Goal of the exercise
Pull out of the data below the stretch of lines bounded by the one containing "PBEsol gives ordered Al0.5In0.5GaO3" and the one containing "PBE+D3(BJ) predicts that 2H-SnS2", both bounds included, unchanged.

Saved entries

Q: What does DFT-r2SCAN give for Hf$_5$BN$_4$ [#87] (remark: −0.48 eV on another face)?
A: The r²SCAN ΔE$_{ads}$(H) is -0.20 eV.

Task: estimate the DFT-r2SCAN result for YRu2Ge2 [I4/mmm].
Answer: modulus of rigidity 67 GPa and Young's modulus of elasticity 175 GPa

Q: What does DFT-r2SCAN give for Mn$_2$Ga$_5$ [#127]?
A: The ρ is 7.32 g/cc, the energy relative to competing phases is 18 meV per atom, the cohesive energy (E$_{coh}$) is 3.10 eV atom⁻¹ and the total DOS at the Fermi energy is 0.35 per eV per atom.

Task: estimate the r2SCANh result for calcite-type iron(III) borate.
Answer: magnetic moment 0.0 μB/atom

Task: estimate the DFT-r2SCAN result for PbAl$_2$O$_5$ [#63].
Answer: modulus of rigidity 59 GPa and Young's modulus of elasticity 158 GPa

Task: estimate the r2SCAN+rVV10 result for Fe$_2$Nb$_5$VSe$_{20}$ [#6].
Answer: mean atomic volume 22 Å³ per atom

Task: estimate the r2SCAN+U result for CaFe$_2$Si$_4$O$_{12}$ [#5].
Answer: modulus of rigidity 68 GPa and Young's modulus of elasticity 172 GPa

Task: estimate the DFT-HSE06 result for strontium bismuth tantalum oxide [#139].
Answer: enthalpy of formation -2.4 eV atom⁻¹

PBEsol predicts that Ba2H3NO6 (P-62m) has a static dielectric constant of 9.9.

r2SCAN predicts that B1 LiCl (+4.5% (110) biaxial strain) has a static dielectric constant of 26.1. Experimentally, unstrained LiCl (Fm-3m) has a static permittivity of 11.86 (290 K).

PBE predicts that tetragonal HfO2 has a static dielectric constant of 135.3. Measurements on HfO2 (phase not stated) find a static permittivity of 25 (298 K).

PBE+D3(BJ) predicts that WSSe (P-3m1) (shear strain of +1.5% between the [1-100] and [11-20] directions) has a static dielectric constant of 12.5.

PBEsol gives delafossite CuAlO2 (R-3m) a static dielectric constant of 9.5. Experimentally, it has a static permittivity of 5.5 (single crystal, along c, polarized infrared reflectance).

PBEsol gives ordered Al0.5In0.5GaO3 (P-3m1) a static dielectric constant of 16.6.

PBEsol predicts that 2H-SiC (P63mc) (at 5 GPa) has a static dielectric constant of 10.5. In the lab, SiC (hexagonal (listed as wurtzite), P63mc) at ambient pressure shows a static permittivity of 10.32.

PBEsol gives Cs2AgSbF6 (Fm-3m) a static dielectric constant of 12.7.

PBEsol predicts that Ge3N4 (P31c) (-2.4% biaxial strain in the (0001) plane) has a static dielectric constant of 10.1. In experiments on Ge3N4 (phase not stated), the static permittivity is 6.5 (film).

PBEsol predicts that ordered In0.5Al0.5N (P3m1) (+1% axial strain in the [0001] direction) (remark: doubtful) has a static dielectric constant of 11.1.

PBEsol gives ordered Ga0.5Al0.5P0.5As0.5 (P3m1) (+1% biaxial (0001) strain at constant perpendicular cell length) (remark: doubtful) a static dielectric constant of 12.8.

PBE predicts that tetragonal PbTiO3 (P4mm) (-2.25% uniaxial strain along [001]) has a static dielectric constant of 36.4. In experiments on unstrained PbTiO3 (perovskite, P4mm), the static permittivity is 200 (approximate value).

PBE predicts that ordered Ga0.25Al0.75N (P-43m) has a static dielectric constant of 9.1.

PBEsol gives ordered Cd0.5Zn0.5Te (P3m1) (remark: doubtful) a static dielectric constant of 12.1.

r2SCAN predicts that ordered Mg0.5Zn0.5O (P3m1) (-3% biaxial (10-10) strain at constant perpendicular cell length) has a static dielectric constant of 12.6.

PBEsol predicts that wurtzite ZnS (P63mc) (started as wurtzite) has a static dielectric constant of 8.8. In experiments on ZnS (phase not stated), the static permittivity is 8.3 (bulk value).

PBEsol predicts that α-CsCl (Pm-3m) (+0.75% biaxial strain in the (001) plane) has a static dielectric constant of 8.6. Experiment gives unstrained CsCl (Pm-3m) a static permittivity of 7.2 (table mostly at 300 K).

PBE gives CaTiO3 (R-3) a static dielectric constant of 20.3. Experiment gives CaTiO3 (perovskite) a static permittivity of 170 (at 50 Hz).

PBE+D3(BJ) predicts that 2H-SnS2 (P-3m1) (+1% (0001) biaxial strain) has a static dielectric constant of 15.9. In experiments on unstrained SnS2 (P-3m1), the static permittivity is 17.8 (in the basal plane).

PBEsol gives Ta2O5 (Pbam) (-2% (001) biaxial strain) a static dielectric constant of 12.9. Experimentally, unstrained Ta2O5 (amorphous) has a static permittivity of 25.

LDA predicts that ZnSiN2 (R3m) (remark: doubtful) has a static dielectric constant of 10.3.

PBEsol predicts that w-BN (P63mc) (+3% uniaxial strain along [0001], other dimensions held) has a static dielectric constant of 7.1. In the lab, unstrained BN (phase not stated) shows a static permittivity of 7.1.

PBE gives PbSi9 (I-4) (remark: doubtful) a static dielectric constant of 16.0.

r2SCAN+D3(BJ) predicts that YScGaN3 (P3m1) has a static dielectric constant of 46.7.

Exercise output
PBEsol gives ordered Al0.5In0.5GaO3 (P-3m1) a static dielectric constant of 16.6.

PBEsol predicts that 2H-SiC (P63mc) (at 5 GPa) has a static dielectric constant of 10.5. In the lab, SiC (hexagonal (listed as wurtzite), P63mc) at ambient pressure shows a static permittivity of 10.32.

PBEsol gives Cs2AgSbF6 (Fm-3m) a static dielectric constant of 12.7.

PBEsol predicts that Ge3N4 (P31c) (-2.4% biaxial strain in the (0001) plane) has a static dielectric constant of 10.1. In experiments on Ge3N4 (phase not stated), the static permittivity is 6.5 (film).

PBEsol predicts that ordered In0.5Al0.5N (P3m1) (+1% axial strain in the [0001] direction) (remark: doubtful) has a static dielectric constant of 11.1.

PBEsol gives ordered Ga0.5Al0.5P0.5As0.5 (P3m1) (+1% biaxial (0001) strain at constant perpendicular cell length) (remark: doubtful) a static dielectric constant of 12.8.

PBE predicts that tetragonal PbTiO3 (P4mm) (-2.25% uniaxial strain along [001]) has a static dielectric constant of 36.4. In experiments on unstrained PbTiO3 (perovskite, P4mm), the static permittivity is 200 (approximate value).

PBE predicts that ordered Ga0.25Al0.75N (P-43m) has a static dielectric constant of 9.1.

PBEsol gives ordered Cd0.5Zn0.5Te (P3m1) (remark: doubtful) a static dielectric constant of 12.1.

r2SCAN predicts that ordered Mg0.5Zn0.5O (P3m1) (-3% biaxial (10-10) strain at constant perpendicular cell length) has a static dielectric constant of 12.6.

PBEsol predicts that wurtzite ZnS (P63mc) (started as wurtzite) has a static dielectric constant of 8.8. In experiments on ZnS (phase not stated), the static permittivity is 8.3 (bulk value).

PBEsol predicts that α-CsCl (Pm-3m) (+0.75% biaxial strain in the (001) plane) has a static dielectric constant of 8.6. Experiment gives unstrained CsCl (Pm-3m) a static permittivity of 7.2 (table mostly at 300 K).

PBE gives CaTiO3 (R-3) a static dielectric constant of 20.3. Experiment gives CaTiO3 (perovskite) a static permittivity of 170 (at 50 Hz).

PBE+D3(BJ) predicts that 2H-SnS2 (P-3m1) (+1% (0001) biaxial strain) has a static dielectric constant of 15.9. In experiments on unstrained SnS2 (P-3m1), the static permittivity is 17.8 (in the basal plane).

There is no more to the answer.